In typical use you would pre-generate (it is somewhat expensive) deltas to the latest versions of an image going from some selection of older versions (typically the preceding version, but going back two or more versions could also be useful depending on how often images are updated). Storing deltas for older versions is not useful, as deltas only apply when the client goes forward, which is uncommon for older version. So it is typical to remove deltas for older versions when creating new ones.

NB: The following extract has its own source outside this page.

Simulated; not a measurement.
{"formula": "MgRh4Zn2Si", "space_group": "P4/mmm", "property": "relaxed structure and formation energy", "method": {"name": "r²SCAN", "program": "dft", "known_error": "On alloys and other crystals with few anions or none in our tests, it missed measured formation enthalpies by 0.05 eV per atom and volumes by 1.5% on average. Its competing phases and elements may have used one too. Put on one zero, their energies agreed within 0.13 meV per atom in nine of ten, but about one magnetic run in fifty ended in another state."}, "notes": ["A learned potential took the relaxation's first steps, and DFT finished it. No distortion of lower symmetry was looked for, except any that an order of spins or orbitals brings, so the crystal may be unstable against one.", "The hull is built from a list of measured and predicted phases of these elements, in the same method. Most of those were relaxed by a learned potential and then loosely by DFT, which in a few left the potential's cell as it was.", "In our tests the cohesive energies of 22 transition metals missed by 0.4 eV per atom on average, and a compound carries its elements' errors in proportion.", "The states at the Fermi level are averaged over about 0.1 eV.", "A label such as Zn1 counts that element's sites, in the structure's order.", "The formation energy is relative to hcp Mg, fcc Rh, hcp Zn and diamond Si.", "Our list of phases has no other structure of this formula, so none was compared."], "structure": {"cell": {"a": 4.199, "c": 6.038}, "sites": [["Mg", "1a", 0, 0, 0], ["Rh", "4i", 0, 0.5, 0.2656], ["Zn", "1b", 0, 0, 0.5], ["Zn", "1c", 0.5, 0.5, 0], ["Si", "1d", 0.5, 0.5, 0.5]], "relaxed_in": "r²SCAN", "before_relaxation": {"source": "a calculated one from the Open Quantum Materials Database", "space_group": "P4/mmm", "cell": {"a": 4.245, "c": 6.1}, "sites": [["Mg", "1a", 0, 0, 0], ["Rh", "4i", 0, 0.5, 0.2659], ["Zn", "1b", 0, 0, 0.5], ["Zn", "1c", 0.5, 0.5, 0], ["Si", "1d", 0.5, 0.5, 0.5]]}}, "values": {"formation_energy_eV_per_atom": -0.669, "energy_above_hull_meV_per_atom": 6, "cohesive_energy_eV_per_atom": 4.55, "band_gap_eV": 0.0, "states_at_fermi_level_per_eV_per_atom": 0.27, "unenhanced_sommerfeld_coefficient_mJ_per_K2_per_mol_of_atoms": 0.64, "density_g_per_cm3": 9.28, "volume_Å3_per_atom": 13.31, "magnetic_order": "none", "dimensions_of_bonding": 3, "is_polar": false, "nearest_neighbours_Å": {"Rh–Si": 2.53, "Rh–Zn": 2.53, "Mg–Rh": 2.64}, "neighbours": {"Mg": "8 Rh at 2.64 Å and 6 Zn (4 at 2.97 and 2 at 3.02 Å)", "Rh": "4 Zn (2 at 2.53 and 2 at 2.64 Å), 2 Si at 2.53 Å, 2 Mg at 2.64 Å and 5 Rh (1 at 2.83 and 4 at 2.97 Å)", "Zn1": "8 Rh at 2.53 Å, 4 Si at 2.97 Å and 2 Mg at 3.02 Å", "Zn2": "8 Rh at 2.64 Å, 4 Mg at 2.97 Å and 2 Si at 3.02 Å", "Si": "8 Rh at 2.53 Å and 6 Zn (4 at 2.97 and 2 at 3.02 Å)"}, "lowest_mixture_of_other_formulas": [{"formula": "Mg2Rh3Si", "space_group": "Cmmm", "share_of_atoms": 0.375, "formation_energy_eV_per_atom": -0.768, "structure_is_from": "Alexandria"}, {"formula": "Rh6Zn5Si", "space_group": "Immm", "share_of_atoms": 0.375, "formation_energy_eV_per_atom": -0.595, "structure_is_by_analogy": true}, {"formula": "Rh4Zn3Si", "space_group": "R-3m", "share_of_atoms": 0.25, "formation_energy_eV_per_atom": -0.657, "structure_is_by_analogy": true}], "energy_above_that_mixture_meV_per_atom": 6}, "notes_on_the_results": {"notes": ["The relaxed crystal is itself among the listed phases, one from OQMD.", "No lower state came from starting with parallel spins."]}, "run_times": {"relaxation_and_ground_state": ["The learned potential PET-MAD, first guess at the structure, which DFT may not use (8 atoms): 15 s on 4 vCPUs (Intel Xeon).", "r²SCAN single point, 5 runs (8 atoms): from 7 s (294 k-points, light settings) to 16 s (810 k-points) on 4 vCPUs (AMD EPYC), summing to 56 s.", "r²SCAN relaxation (8 atoms, 384 k-points, 5 steps): 19 s on 4 vCPUs (AMD EPYC).", "r²SCAN relaxation (8 atoms, 810 k-points, 4 steps): 7 s on 16 vCPUs (AMD EPYC).", "r²SCAN single point with band energies (8 atoms, 392 k-points, bands at 207 k-points): 18 s on 4 vCPUs (AMD EPYC).", "Together these used 9.1 vCPU-minutes."]}}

To find the tar-diffs that are relevant for upgrading to an image version, the client downloads a manifest that is stored in the same repository as the images. This delta manifest defines an OCI Artifact where each layer in the artifact refers to a tar-diff blob that can generate one of the layers in the real image, and we use the per-layer annotations to record the DiffIDs the layer goes TO and FROM. For each layer in the image being pulled we try to find a tar-diff layer with the corresponding TO annotation and a FROM annotation that is locally available (as an extracted directory of files). If no matches for the layer is found we fall back to downloading the layer as usual.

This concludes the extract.